On the solution of systems of quadratic equations modeling load distribution in electric circuits (Q1902854)

Consider a system of algebraic equations \[ \begin{aligned} X(A_x x+ A_y y+ b_p)- Y(A_y x- A_y+ b_m) & = R_x,\tag{1}\\ X(A_y x- A_x y+ b_m)+ Y(A_x x+ A_y y+ b_p) & = R_y,\end{aligned} \] where \(A_x= (A_{xij})\), \(A_y= (A_{yij})\) are square \(n\)-dimensional matrices, \(b_m\), \(b_p\), \(R_x\), \(R_y\) are \(n\)-dimensional vectors \(X= \text{diag}(x)\), \(Y= \text{diag}(y)\), \(z= (x^T, y^T)^T\) are variables. All matrices, vectors and variables are real-valued. The paper deals with two reductions of computations when solving equation (1) to a concave programming problem (CPP). First, equation (1) is rewritten into the identity \(ab= [(a+ b)^2- (a- b)^2]/4\) for \(a\), \(b\) being real numbers, and further introducing two artificial variables. Necessary conditions of compatibility between the solutions of equation (1) and this CPP are given in terms of its parameters. The solution proceeds for fixed parameters of the CPP as the following problem: \[ \max \varphi_s(z)= \sum_k \varphi_k(z)= z^T Q_s z+ q^T_s z- r_s\tag{2} \] s.t. \(z\in D= \{z: \varphi_k(z)\leq 0, k= 1,\dots, 2n\}\), where \(\varphi_k(z)= z^T Q(w^k)z+ q^T(w^k)z- r(w^k)\), \(Q(w^k)= \sum^{2n}_{i= 1} w_i kQ^i\), \(z^T Q^iz= x_i F_{pi}- y_i F_{mi}\) and \(z^T Q^{i+ n}z= x_i F_{pi}+ y_i F_{pi}\) are given by \(F_{pi}= \sum_j A_{xij} x_j+ A_{yij} y_j\) and \(F_{mi}= \sum_j A_{yij} x_j- A_{xij} y_j\) for \(i= 1,\dots, n\). Deleting index \(k\) for simplicity, vectors \(q= [(Ub_p+ Vb_m)^T\), \((- Ub_m+ Vb_p)^T]^T\) and \(r= z^T[Q(w) z+ q]^T\), where \(w=(u^T,v^T)^T\), \(U= \text{diag}(u)\), \(V= \text{diag}(v)\), \(W= \text{diag}(w)\).
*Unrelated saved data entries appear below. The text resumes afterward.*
DFT results

| crystal | space group | method | remark | energy of mixing from In3GaSe4 and In3GaS4 in the Pm structure [meV/atom] |
|---|---|---|---|---|
| monoclinic ordered In0.75Ga0.25Se0.25S0.75 | Pm, #6 | PBE+D3 | doubtful: it includes the strain energy of another functional's geometry | 4.178 |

Computed values

ordered CsI₀.₅Br₀.₅ (space group Fm-3m) (ε_biax = +1.6% in the (001) plane) was studied in PBEsol, where its minimum optical phonon frequency ω_min at the Γ point (imaginary modes negative) equals 49.36 cm^-1 and its average high-frequency dielectric constant equals 3.263.

Within PET-MAD-S 1.6+D3(BJ) (machine-learned potential), Mo₂SSe₂Te (space group P3m1) (ε_biax = +1.5% in the (0001) plane) is found to have a total energy per atom referenced to zero strain of 4.879 meV atom⁻¹ and an average in-plane stress (tensile positive) of 2.559 GPa.

In₂GaAlS₆ (space group P-6m2) (P = 3 GPa) was studied in PBE, where its effective mass of electrons equals 0.13 m0.

ordered SnS₁.₅Se₀.₅ (space group Pmc2₁) was studied in PBE+D3(BJ), where its lattice parameter along the a axis equals 3.710 Å, its lattice parameter b equals 6.416 Å, its c equals 11.82 Å, its ρ_calc equals 4.870 g/cm³, its mean nearest-neighbour distance equals 2.606 Å and its shortest S nearest-neighbour distance equals 2.580 Å.

Cs2TlMnH6 (space group Fm-3m) was studied in MS2, where its density of states within about 0.2 eV of the Fermi energy equals 0.128 states/eV per atom, its electron spin polarization in an energy window around E_F equals 98.67 % and its highest spin moment of any atom equals 3.397 μ_B.

A 2D slab of ZnTe (zinc telluride) was studied in PBEsol, where its ionization potential (IP) equals 5.09 eV.

Within PBE, ordered Sc₀.₅In₀.₅N (space group P4/mmm) (remark: doubtful) is found to have a static k value of 76.3.

Within PBEsol, Ti3Al (space group I4/mmm) is found to have a ρ_calc of 4.379 g/cm³, a mean nearest-neighbour distance of 2.780 Å, a lattice parameter along the a axis of 3.931 Å, a c of 8.371 Å and an avg. NN distance at the Ti site (12 neighbors) of 2.841 Å. When Ti3Al (P63/mmc) is measured, the density is 4.2 g/cm³.

Within PBE, ScLa₂InO₆ (space group R3) is found to have an enthalpy of formation of -3.01 eV per atom.

Within PET-OMat-S (machine-learned potential), ordered Ta₀.₂₅Nb₀.₇₅S₂ (space group P3m1) (remark: doubtful: it includes the strain energy of another functional's geometry) is found to have an enthalpy of formation of -1.00 eV per atom.

Within WC, La₂FeAlO₆ (space group P4/mmm) (remark: doubtful) is found to have a highest spin moment of any atom of 2.067 μ_B.

Within PBEsol, chalcopyrite zinc tin phosphide (space group I-42d) is found to have an effective mass of electrons of 0.07 m0.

DFT results

Calculations on boron replacing silicon (B_Si) in 4H-carborundum (4H polytype, charge 0, spin 1/2, on the hexagonal site of Si, about Cs symmetry, nucleus: C with 4 Si at 1.89 Å, 2.96 Å from the atom with the most spin, mean of 2 alike) with DFT-HSE06 yield an isotropic HFCC for ¹³C of 12.7 MHz, a dipolar part of the ¹³C hyperfine interaction, (A∥ − A_iso)/2 of 5.42 MHz, a net unpaired spin inside the atomic Voronoi polyhedron of 0.048 electrons, a site-projected net spin of s character (PAW sphere) of 0.003 electrons and a PAW-sphere p spin population of the atom of 0.029 electrons.

With DFT-HSE06, we obtain for a pair made of the vacancy and a substitutional oxygen atom (v_C–O_C) in cubic diamond (carbon) (charge -2, spin 1, about Cs symmetry, nucleus: C with 4 C at 1.53 to 1.55 Å, 2.43 Å from the atom with the most spin) an isotropic HFCC for ¹³C of 14.9 MHz, a dipolar part of the ¹³C hyperfine interaction, (A∥ − A_iso)/2 of 1.92 MHz, a net unpaired spin inside the atomic Voronoi polyhedron of 0.029 electrons, a site-projected net spin of s character (PAW sphere) of 0.004 electrons and a PAW-sphere p spin population of the atom of 0.018 electrons.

r2SCAN + T-matrix and Boltzmann transport predicts that C_Al in AlAs (uncharged, spin magnetic moment 1 μB) (remark: this method missed its lab check; leaves out scattering by the defect's spin or reorientation; the change in the bonds probably reaches beyond the atoms calculated) has a threshold defect concentration (lowering the lattice thermal conductivity at 300 K by 10%) of 8.9e+18 cm⁻³ and a threshold defect concentration (lowering the lattice thermal conductivity at 300 K by 50%) of 1.1e+20 cm⁻³. ωB97M(2) with measured sublimation enthalpies and rev-vdW-DF2's formation energy of the solid gives the reaction Al(CH3CH(CH2)CH3)3(g) + Rh(acac)(CO)2(g) → RhAl(s) + CH3CCC(CH3)O(g) + 3 CH3C(CH2)CH3(g) + 2 CO(g) + H2(g) + H2O(g) (acac: acetylacetonate) (remark: the same calculation in ωB97M-V missed its lab check) a reaction enthalpy at 298 K of 2.37 eV. LAK on r2SCAN geometries predicts that an In atom (bonded to 5 O at 2.08 to 2.20 Å) in a-InGaZnO4 (low density, 4.75 g/cc) (melt-quench model no. 1, without defects) (remark: such values missed their lab check, which had only other elements; a learned potential made the glass) has a quadrupole coupling C_Q of ¹¹⁵In of 229 MHz. HSE06 ΔSCF predicts that an O atom (bonded to 2 Si at 1.66 to 1.67 Å with an angle of 141°; 0.1 Å into the amorphous HfO2 from the interface) in a stack of (001)Si/HfO2 structure (remark: atoms' shifts narrowly missed their lab check; one small model of the interface) has a core-level O 1s binding-energy shift (relative to the mean line inside the amorphous HfO2) of 0.99 eV. transition-state theory on r2SCAN+rVV10 gives (cyclopentadienyl)tris(dimethylamido)hafnium adsorbed on a full inhibitor layer of (dimethylamino)trimethylsilane (bound by SiMe3(NMe2) → SiC5H14N* + ½ H2; 1.9 per nm²), less one molecule per cell, on bare Ru(0001) (1.57 nm² cell, gas at 10 Pa) (remark: not checked against measurements; with estimated vibrations) a log10 of the equilibrium fractional coverage by the intact molecule, ignoring reactions (250 °C) of 0.0. r2SCAN meta-GGA gives a Zn atom (neighbours O at 1.84, 1.89 and 1.96 Å; nearest metal Ga at 3.03 Å) in In-Ga-Zn oxide (amorphous, 2:1:1 metal atomic ratio) (melt-quench model no. 6, without defects) (remark: not checked against measurements; a learned potential made the glass) an initial-state Zn 1s binding-energy shift (relative to its element's mean in the defect-free film) of 0.46 eV. scalar-relativistic ωB97M-V predicts that an isolated pair of neutral Zr and Cd atoms (lowest electronic state found, head-on collision, by centre-of-mass energy) (remark: not checked against measurements) has a distance of closest approach (at 1000 eV) of 0.691 Å and a distance of closest approach (at 3000 eV) of 0.4876 Å. HSE06 on r2SCAN+rVV10 geometries gives α-PbO2-type TiO2 with 1 Al for Ti and 1 Cl for O in 16 formula units (lowest arrangement found, stress-free) (remark: the same calculation in r2SCAN+rVV10 missed its lab check; the rutile cell can't hold a distortion that may lower it; these methods wrongly put other TiO2 phases below rutile; the α-PbO2-type cell's phonons weren't tested) an energy relative to the rutile phase of 17.0 meV per formula unit.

To localize the solution of equation (1), a construction of sequences of \(w^k\) for equation (2) is given within sets of suitable combinations \(W^+ =\{w^k: w^k\in E^{2n}, \lambda_m(x)> 0\}\), \(\lambda_m(\cdot)\) denotes the minimal eigenvalue of \((\cdot)\). Procedures for cutting-off local solutions of equation (2) are given. Equation (1) is a model of the power balance problem in power networks.